The story is told of a wife growing more and more frustrated over her husband, Harvey’s, progressive hearing loss. She insisted he go to the doctor for tests and hearing aids but he claimed nothing was wrong and refused to go (you know how it can be with prideful men). She called the doctor and poured out her frustration to him, and the doctor gave her a simple way to determine the extent of her husband’s hearing loss. While Harvey was standing at the kitchen counter making a sandwich, she quietly came up to 15 feet behind him and said in a normal voice, “Harvey; Harvey, can you hear me?” There was no response from Harvey so she moved to 10 feet behind him and called his name once more, again with no response. She then moved to 5 feet behind him and said, “Harvey; Harvey…” Harvey responded, “For the third and last time, what do you want!!??”

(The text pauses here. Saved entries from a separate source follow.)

Neural-network predictions

We ran ML-r²SCAN on Ba3CrLiO11Sr6 in #141 (300 K) and found that its median lifetime (heat carriers) is 6.8 ps.
We ran ML-r²SCAN on As2HgMgP4 in #2 (300 K) and found that its median lifetime (heat carriers) is 16.3 ps.
We ran ML-r²SCAN on O5Ta2 in #92 (300 K) and found that its median lifetime (heat carriers) is 10.2 ps.
We ran ML-r²SCAN on NdAu3O6 in C2/m (at 300 K) and found that its median lifetime (heat carriers) is 21.6 ps.
We ran ML-r²SCAN+U on Cs2Cu3F9Rb in #194 (300 K) and found that its median lifetime (heat carriers) is 5.1 ps.
When SrNiP2O7 in P-1 (at 300 K) is calculated with ML-r²SCAN+U, the median lifetime (heat carriers) is 5.9 ps.
When Cu4N12P6S in #1 (300 K) is calculated with ML-r²SCAN, the median lifetime (heat carriers) is 35.3 ps.
We ran ML-r²SCAN+rVV10 on Ag2GePbS4 in #40 (300 K) and found that its median lifetime (heat carriers) is 7.1 ps.
We ran ML-r²SCAN on SrNi(CO3)F2 in P63/m (at 300 K) and found that its median lifetime (heat carriers) is 1.99 ps.
When BaF7Nb in #11 (300 K) is calculated with ML-r²SCAN, the median lifetime (heat carriers) is 1.00 ps.
We ran ML-r²SCAN on Al3TlGa3H6 in Fm-3 (at 300 K) and found that its median lifetime (heat carriers) is 10.6 ps.
When BaAsO3 in Pnma (at 300 K) is calculated with ML-r²SCAN+U, the median lifetime (heat carriers) is 8.6 ps.
When AcAuHSb in #156 (300 K) is calculated with ML-r²SCAN+rVV10, the median lifetime (heat carriers) is 16.9 ps.
We ran ML-r²SCAN+U on Mg2Sc2AlCoO9 in P1 (at 300 K) and found that its median lifetime (heat carriers) is 8.4 ps.
We ran ML-r²SCAN on Na3LiWO5 in P-1 (at 300 K) and found that its median lifetime (heat carriers) is 6.3 ps.
When CaO6SZn2 in #146 (300 K) is calculated with ML-r²SCAN, the median lifetime (heat carriers) is 3.00 ps.
When CdCs2O4Ti in #82 (300 K) is calculated with ML-r²SCAN, the median lifetime (heat carriers) is 7.1 ps.
When Ca4N2S in Cmcm (at 300 K) is calculated with ML-r²SCAN, the median lifetime (heat carriers) is 3.72 ps.
When BaDy2S4 in Pnma (at 300 K) is calculated with ML-r²SCAN, the median lifetime (heat carriers) is 18.8 ps.
When Ba2BiSe5Y in #36 (300 K) is calculated with ML-r²SCAN+rVV10, the median lifetime (heat carriers) is 10.5 ps.
When ordered Ca0.5Sr0.5Te in #166 (300 K) is calculated with ML-r²SCAN+rVV10, the median lifetime (heat carriers) is 15.6 ps.
When Cs2S3Sn in #12 (300 K) is calculated with ML-r²SCAN+rVV10, the median lifetime (heat carriers) is 4.3 ps.
When SrY2S4 in Pnma (at 300 K) is calculated with ML-r²SCAN, the median lifetime (heat carriers) is 7.6 ps.
When LaMn2NbO6 in #14 (300 K) is calculated with ML-r²SCAN+U, the median lifetime (heat carriers) is 5.3 ps.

In my experience, virtually every time I form a perspective of a loved one’s behavior, motives, feelings, etc. I later discover that my perception was significantly flawed and way different than their reality and perceptions. And just as Harvey’s wife was the one experiencing the hearing loss rather than Harvey, I most often find that I bear some accountability, whether through my own behaviors or flawed perspective, for many of the misunderstandings and frustrations that sometimes arise in my relationships with others.
Let us learn to not entirely trust and act on our initial perspectives as we try to understand the behaviors of others. First we can look at ourselves to see our own involvement and accountability, then through healthy communication we can find clarity, understanding, and empathy for those we love, and resolve issues from a place of shared perspective.